On memorization: The Chinese pianist Liu Chi Kung was imprisoned by the
Maoists for 7 years after the "cultural revolution." During his imprisonment
he had no access to a piano but, since the guards held him is some regard,
was granted a cell with a window. After his release he, like so many of
China's intelligentsia, departed for Taiwan and after only about a month
played a concert with the symphony there. When asked how he accomplished
such a feat, considering the lack of practice for 7 years, he replied that
he had actually practiced daily. During meditation periods he would pull his
chair up to the windowsill and close his eyes, imagining the keyboard before
him. He would then "play" his entire memorized repertoire on the windowsill,
hearing the notes in the ear of his mind. That constant visualization and
reinforcement of the intellectual and muscle memory allowed him to get into
performance shape in record time.

I've always been a good memorizer and a poor sight reader (one probably
affecting the other) and in high school band always had all the parts
memorized in short order. In Texas, if you're in the band, you play at
football games (a pervert in Texas is defined as someone who likes sex
better than football) and one must march with the band at the halftime show.
I remember many poor fellows marching around reading the little sheet music
on a lyre before their eyes, sometimes smashing into each other in the
process. 

Being a poor sight reader, I have most things memorized by the time I get
the fingering and positions worked out and the piece up to speed.
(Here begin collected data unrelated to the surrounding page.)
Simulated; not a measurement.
{"formula": "LiTbSe2", "space_group": "R-3m", "property": "band gap", "method": {"name": "HSE06, without phonons or spin–orbit coupling", "program": "our DFT code", "known_error": "In our tests on six semiconductors with 4f electrons in the core, HSE06's gap was narrower than the measured one, mostly an edge of absorption, by 0.35 eV on average and by up to 0.6."}, "notes": ["Real 4f levels can lie within the gap, and absorb light below it.", "Coordinates of k are in the reciprocal axes of the conventional cell.", "The remaining notes are on the crystal's structure and ground state.", "Tb is calculated as trivalent, with its 4f electrons held in the core, so their moment and levels are left out. Its PAW file is pslibrary's, regenerated with an added f projector that was set by agreement with VASP."], "caution": "The crystal's structure or ground state is in some doubt; see the notes after the results.", "values": {"band_gap_eV": 2.3, "gap_type": "indirect", "valence_top_at": "Γ", "conduction_bottom_at": "zone-boundary point k = (0, 0.5, 1)", "least_direct_gap_eV": 3.52, "least_direct_gap_at": "zone-boundary point k = (0, 0.5, 1)"}, "structure": {"cell": {"a": 4.074, "c": 19.484}, "sites": [["Li", "3a", 0, 0, 0], ["Tb", "3b", 0, 0, 0.5], ["Se", "6c", 0, 0, 0.2507]], "relaxed_in": "r²SCAN", "starting_structure": "a calculated one from the Materials Project"}, "ground_state": {"method": "r²SCAN", "program": "our DFT code", "energy_above_hull_meV_per_atom": 0, "band_gap_eV": 1.91, "magnetic_order_without_4f_moments": "none"}, "notes_on_the_results": {"notes": ["The remaining notes are on the crystal's structure and ground state.", "Learned potentials relaxed some other structures of this formula and put them higher, and DFT didn't calculate them, so one may still be lower."]}, "run_times": {"this_property": ["Our DFT code, HSE06 single point with band energies (4 atoms, 108 k-points, bands at 3 k-points): 21 s on 16 vCPUs (Intel Xeon)."]}}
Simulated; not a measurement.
{"formula": "Ba2SrCa6", "space_group": "C2/m", "property": "magnetic ground state among collinear orders", "method": {"name": "r²SCAN", "program": "dft", "known_error": "On metals with no moment on V to Ni or in an f shell in our tests, it told rightly whether a magnet has a net moment or is an antiferromagnet in 4 of 7, gave moments to 7 of 18 that have no magnetic order, and made weak magnets' moments several times too large. Its competing phases and elements may have used any of our builds. Put on one zero, their energies agreed within 0.13 meV per atom in nine of ten, but about one magnetic run in fifty ended in another state."}, "notes": ["The moments are spins alone, and a site's is that within a sphere whose radius is about 0.4 of its atom's shortest bond.", "A label such as Ca3 counts that element's sites, in the structure's order."], "caution": "Some of these results are doubtful; see the notes after them.", "values": {"magnetic_order": "ferromagnetic", "kind_of_order_is_decided_in_this_method": false, "net_moment_μB_per_formula_unit": 1.14, "magnetisation_T": 0.03, "site_moments_μB": {"Sr": 0.09, "Ca3": 0.07}, "spin_polarisation_at_fermi_level_percent": -9, "list_of_orders": [{"order": "parallel spins", "energy_meV_per_magnetic_atom": 0}, {"order": "no moments", "energy_meV_per_magnetic_atom": 74}]}, "structure": {"cell": {"a": 20.751, "b": 4.193, "c": 10.529, "beta": 102.44}, "sites": [["Ba", "4i", 0.4233, 0, 0.6321], ["Sr", "2a", 0, 0, 0], ["Ca", "4i", 0.1058, 0, 0.7265], ["Ca", "4i", 0.251, 0, 0.3418], ["Ca", "4i", 0.3223, 0, 0.9642]], "relaxed_in": "r²SCAN", "starting_structure": "a calculated one from the Alexandria database"}, "ground_state": {"method": "r²SCAN", "program": "dft", "energy_above_hull_meV_per_atom": 18}, "notes_on_the_results": {"notes": ["A rougher run with slight opposed spins ended close enough in energy to parallel spins that those may not be the lowest, so the kind of order isn't decided.", "By their coarse meshes of k-points, the list's energies can be several meV off.", "The polarisation is averaged over about 0.1 eV, and is negative since it favours the minority spin.", "DFT often gives a metal weak moments that the real one lacks, so this one's may not be real.", "This is the lowest state found from five collinear starts. The list's distances and energies, per magnetic atom, are from rougher runs with fewer k-points, on the structure relaxed from parallel spins. With the two compared states relaxed and with the full k-points, the best other state lies 68 meV per magnetic atom higher. Most of the moment lies outside the spheres of the atoms that count as magnetic, so these energies aren't couplings between those atoms' spins. One rougher run, whose opposed spins are slight within the atomic spheres, ended 25 meV per magnetic atom above parallel spins, and isn't counted among the other states. So parallel spins may lead by less or not at all. The atoms that count as magnetic here are all of the Sr and 1/3 of the Ca."]}}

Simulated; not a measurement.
{"formula": "RbFe3P3O8F6", "space_group": "C2/c", "property": "refractive index and optical absorption", "method": {"name": "r²SCAN+U by independent particles, moved to HSE06's gap, without excitons, local fields, phonons or spin–orbit coupling", "program": "dft", "known_error": "We have no test on magnets, and in our tests on 54 other crystals with direct gaps over 1.2 eV, it missed the refractive index measured below the gap by 3% on average."}, "notes": ["In a magnet one shift for all transitions is crude, and those within an ion's own shell, which colour many such crystals, are missing.", "The onsets share the error of HSE06's gap. In our tests on 44 magnetic insulators of 3d metals, HSE06 missed the measured gap, mostly an edge of absorption, by 0.7 eV on average, and was usually too wide.", "The remaining notes are on the crystal's structure and ground state.", "In our tests on oxides, the gap in r²SCAN with a U missed measured ones by 0.5 eV on average, and was about as often too wide as too narrow.", "r²SCAN+U can choose the wrong magnetic order, or give one to a crystal that really has none."], "caution": "Some of these results are doubtful; see the notes after them.", "values": {"refractive_index_at_long_wavelengths": 1.56, "electronic_permittivity": 2.42, "refractive_index_at_589_nm": 1.57, "refractive_index_at_589_nm_by_polarisation": {"at 23° from c": 1.56, "at 36° from a": 1.57, "along b": 1.58}, "birefringence_at_long_wavelengths": 0.016, "birefringence_at_589_nm": 0.017, "abbe_number": 61, "onset_of_direct_absorption_at_1_per_μm_eV": 4.0, "onset_above_band_gap_eV": 0.18, "onset_of_direct_absorption_at_10_per_μm_eV": 6.98, "direct_absorption_at_589_nm_per_μm": 0, "efficiency_of_an_ideal_solar_cell_0.5_μm_thick_by_direct_absorption_percent": 0.0}, "structure": {"cell": {"a": 19.874, "b": 7.58, "c": 7.816, "beta": 102.13}, "sites": [["Rb", "4e", 0, 0.1621, 0.25], ["Fe", "4c", 0.25, 0.25, 0], ["Fe", "8f", 0.1634, 0.476, 0.3053], ["P", "4e", 0, 0.6254, 0.25], ["P", "8f", 0.1704, 0.1494, 0.582], ["O", "8f", 0.0568, 0.4727, 0.6982], ["O", "8f", 0.1436, 0.2476, 0.4138], ["O", "8f", 0.1874, 0.2673, 0.7421], ["O", "8f", 0.2258, 0.0151, 0.5777], ["F", "8f", 0.0293, 0.2372, 0.8959], ["F", "8f", 0.105, 0.039, 0.6063], ["F", "8f", 0.1693, 0.38, 0.0587]], "relaxed_in": "r²SCAN+U (U = 2.5 eV on Fe)", "starting_structure": "a calculated one from the Materials Project"}, "ground_state": {"method": "r²SCAN+U", "program": "dft", "energy_above_hull_meV_per_atom": 1, "magnetic_order": "antiferromagnetic"}, "notes_on_the_results": {"notes": ["Every transition is moved up by 0.61 eV, which makes the least direct gap 3.83 eV, as in HSE06. That is also its band gap.", "The transition across r²SCAN+U's least direct gap, at Γ, is forbidden or nearly so: its Kane energy 2|p|²/m is under 0.01 eV. No transition at that point up to 3.0 eV higher has a mean Kane energy of 1 eV.", "Some polarisation reaches 1 per μm at 3.99 eV, but from 4.50 to 5.60 eV none does, and only at 6.01 eV do they all. The first polarisation lies along b and the last nearly perpendicular to the bc plane, 90° apart. In between, the strongest absorption falls back to 0.04 per μm, at 5.35 eV.", "A weaker band lies below the main absorption, and the onset at 1 per μm may be either's."]}, "run_times": {"this_property": ["HSE06 single point with band energies (42 atoms, 15 k-points, bands at 5 k-points, spin-polarised): 98 s on 32 vCPUs (AMD EPYC).", "r²SCAN+U single point with independent-particle optics (42 atoms, 75 k-points, 316 bands, k·p interpolation between the k-points, spin-polarised): 5.2 min on 16 vCPUs (AMD EPYC).", "r²SCAN+U single point with independent-particle optics (42 atoms, 75 k-points, 1 k-point for the optics, 95 empty bands, spin-polarised): 4.6 min on 16 vCPUs (AMD EPYC).", "Together these used 3.5 vCPU-hours."]}}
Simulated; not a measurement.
{"formula": "La2Sn3", "space_group": "P4/mbm", "property": "electric field gradients and quadrupole couplings", "method": {"name": "r²SCAN", "program": "dft", "known_error": "In our tests on 74 crystals, 83 quadrupole couplings of various elements lay typically 10% from the measured ones, and within 25% four times in five, though small ones can be far off."}, "notes": ["The gradients are for atoms at rest. Vzz is the tensor's principal value of largest size. A coupling is the size of eQVzz/h, for the isotope's tabulated quadrupole moment Q (Stone, IAEA, INDC(NDS)-0833, 2021). A site's number counts its element's sites in the structure's order.", "Spin–orbit coupling is left out, which can move the gradients at and beside Sn. In our tests it moved some heavy elements' by next to nothing, and Bi's in Bi₂Se₃ by over half."], "caution": "Some of these results are doubtful; see the notes after them.", "structure": {"cell": {"a": 8.089, "c": 4.709}, "sites": [["La", "4g", 0.1782, 0.6782, 0], ["Sn", "2b", 0, 0, 0.5], ["Sn", "4h", 0.3744, 0.8744, 0.5]], "relaxed_in": "r²SCAN", "starting_structure": "a calculated one from the Alexandria database"}, "values": {"sites": {"La": {"Vzz_1e21_V_per_m2": 9.31, "asymmetry": 0.55, "Vzz_axis": "at right angles to c", "isotope": "139La", "quadrupole_coupling_size_MHz": 46.4, "highest_NQR_line_MHz": 9.63}, "Sn1": {"Vzz_1e21_V_per_m2": -20.6, "asymmetry": 0.0}, "Sn2": {"Vzz_1e21_V_per_m2": -17.6, "asymmetry": 0.01}}}, "ground_state": {"method": "r²SCAN", "program": "dft", "energy_above_hull_meV_per_atom": 45, "magnetic_order": "none"}, "notes_on_the_results": {"notes": ["At Sn1 and Sn2, a coarser mesh of k-points may change the gradient by up to a quarter, or by 0.04 × 10²¹ V/m² where it is small.", "The remaining notes are on the crystal's structure and ground state.", "The crystal lies 45 meV per atom above another structure of this formula, one from the Materials Project in space group P-1."]}, "run_times": {"this_property": ["r²SCAN single point with electric field gradients (10 atoms, 1,200 k-points): 19 s on 16 vCPUs (AMD EPYC).", "r²SCAN single point with electric field gradients (10 atoms, 576 k-points): 33 s on 4 vCPUs (Intel Xeon).", "Together these used 7.3 vCPU-minutes."]}}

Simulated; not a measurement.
{"formula": "SrCaMnF6", "space_group": "P312", "property": "electric field gradients and quadrupole couplings", "method": {"name": "r²SCAN+U (U = 1.7 eV on Mn)", "program": "dft", "known_error": "In our tests on 74 crystals, none a known magnet or with a U, 83 quadrupole couplings lay typically 10% from the measured ones, but small ones can be far off, and in four salts with nearly degenerate d orbitals Fe's Mössbauer splittings were mostly 1.6 to 3 times too large."}, "notes": ["The gradients are for atoms at rest. Vzz is the tensor's principal value of largest size. A coupling is the size of eQVzz/h, for the isotope's tabulated quadrupole moment Q (Stone, IAEA, INDC(NDS)-0833, 2021).", "The gradients are those of the magnetic state, whose order, uneven filling of the orbitals or slight distortion can give a site a gradient or an asymmetry that the structure's symmetry forbids. Where it makes a site's atoms differ, the largest is given. An NQR line leaves out the hyperfine field of that order, which would split it.", "The remaining notes are on the crystal's structure and ground state.", "In our tests on five chlorides and bromides, the gap in r²SCAN with a U was up to 1.5 eV too narrow. We have tested no fluoride, whose gap may be several eV too narrow.", "r²SCAN+U can choose the wrong magnetic order, or give one to a crystal that really has none."], "caution": "The crystal's structure or ground state is in some doubt; see the notes after the results.", "values": {"sites": {"Sr": {"Vzz_1e21_V_per_m2": 7.53, "asymmetry": 0.0, "isotope": "87Sr", "quadrupole_coupling_size_MHz": 55.6, "highest_NQR_line_MHz": 9.26}, "Ca": {"Vzz_1e21_V_per_m2": 0.99, "asymmetry": 0.0, "isotope": "43Ca", "quadrupole_coupling_size_MHz": 0.976, "highest_NQR_line_MHz": 0.209}, "Mn": {"Vzz_1e21_V_per_m2": 1.14, "asymmetry": 0.0, "Vzz_axis": "along c", "isotope": "55Mn", "quadrupole_coupling_size_MHz": 9.12, "highest_NQR_line_MHz": 2.74}, "F": {"Vzz_1e21_V_per_m2": 4.38, "asymmetry": 0.62}}}, "structure": {"cell": {"a": 5.825, "c": 4.772}, "sites": [["Sr", "1a", 0, 0, 0], ["Ca", "1d", "1/3", "2/3", 0.5], ["Mn", "1e", "2/3", "1/3", 0], ["F", "6l", 0.3672, 0.0116, 0.7609]], "relaxed_in": "r²SCAN+U (U = 1.7 eV on Mn)", "starting_structure": "a calculated one from the Alexandria database"}, "ground_state": {"method": "r²SCAN+U", "program": "dft", "energy_above_hull_meV_per_atom": 119, "magnetic_order": "ferromagnetic", "kind_of_order_is_decided_in_this_method": false}, "notes_on_the_results": {"notes": ["By Löwdin's projections, Mn's d orbitals hold 5.19 electrons, and dxy + dx²−y² − (dxz + dyz)/2 − dz² is +0.01, with z along the axis of Vzz. These counts move charge from anions to cations, so they compare only between sites with like neighbours, and to about 0.03 electron. A positive imbalance makes Vzz more positive, but uneven p orbitals, which aren't counted, often outweigh it.", "The remaining notes are on the crystal's structure and ground state.", "The magnetic order is undecided, since the lowest states are too close to rank with confidence.", "The gap depends on the order: in r²SCAN+U and on the same k-points, another state, with opposed spins and no net moment, has a gap that is 0.24 eV wider."]}, "run_times": {"this_property": ["r²SCAN+U single point with electric field gradients (9 atoms, 392 k-points, spin-polarised): 49 s on 4 vCPUs (AMD EPYC).", "r²SCAN+U single point (9 atoms, 392 k-points, spin-polarised): 51 s on 4 vCPUs (AMD EPYC).", "Together these used 6.7 vCPU-minutes."]}}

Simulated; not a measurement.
{"formula": "Sc3Fe", "space_group": "Cmcm", "property": "altermagnetism and spin splitting", "method": {"name": "r²SCAN", "program": "dft", "known_error": "Its classing of a given order agreed with a second analysis for all 137 antiferromagnets in our tests, so it is as sure as the calculated order and structure."}, "notes": ["The remaining notes are on the crystal's structure and ground state.", "r²SCAN puts the magnetic metals Cr, Fe and Co too low in energy beside many of their compounds, so one that has been made can seem unstable, most of all where that element is among its competing phases.", "r²SCAN can give a metal moments that are too large, or that the real one lacks, and can choose the wrong order."], "caution": "The crystal's structure or ground state is in some doubt; see the notes after the results.", "values": {"is_altermagnet": false, "largest_spin_moment_within_a_sphere_μB": 2.04}, "structure": {"cell": {"a": 3.487, "b": 11.304, "c": 8.444}, "sites": [["Sc", "4c", 0, 0.0673, 0.25], ["Sc", "8f", 0, 0.3581, 0.0613], ["Fe", "4c", 0, 0.7416, 0.25]], "relaxed_in": "r²SCAN", "starting_structure": "a calculated one from the Alexandria database"}, "ground_state": {"method": "r²SCAN", "program": "dft", "energy_above_hull_meV_per_atom": 80, "magnetic_order": "antiferromagnetic"}, "notes_on_the_results": {"notes": ["In the calculated order, spins are parallel out to 3.49 Å, and opposed in all of the Fe–Fe pairs at 4.57 Å and in none at 5.91 Å. The real crystal's pattern can be another.", "It isn't an altermagnet, since an inversion takes one spin's atoms to the other's, which makes the two spins' bands the same at every k-point. None of the orders that were searched is one.", "The remaining notes are on the crystal's structure and ground state.", "Against the structure on which the magnetic orders were first compared, the lowest one's relaxation strains the crystal by up to 3.0%."]}}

In
recital, I usually have the music before me as a place to stare so as not to
be so aware of the audience. I suffer from almost debilitating stage fright
and it seems to help, a placebo security blanket.

Best,
Rob Dorsey, luthier
Florence, KY USA

-----Original Message-----
From: Doctor Oakroot [mailto:[EMAIL PROTECTED] 
Sent: Friday, May 05, 2006 9:39 AM
To: Roman Turovsky
Cc: Doctor Oakroot; Lute Net
Subject: [LUTE] Re: Lute straps

In an orchestra the players are acting as a sequencer and their job is to
reproduce the written music accurately. The musical value comes from the
conductor - who usually has the score in front of him, but, if he's any
good, he doesn't actually need it. That's why experiments with conductorless
orchestras are generally flops.

And, no, blues isn't memorized - it's created during the performance... a
whole different art.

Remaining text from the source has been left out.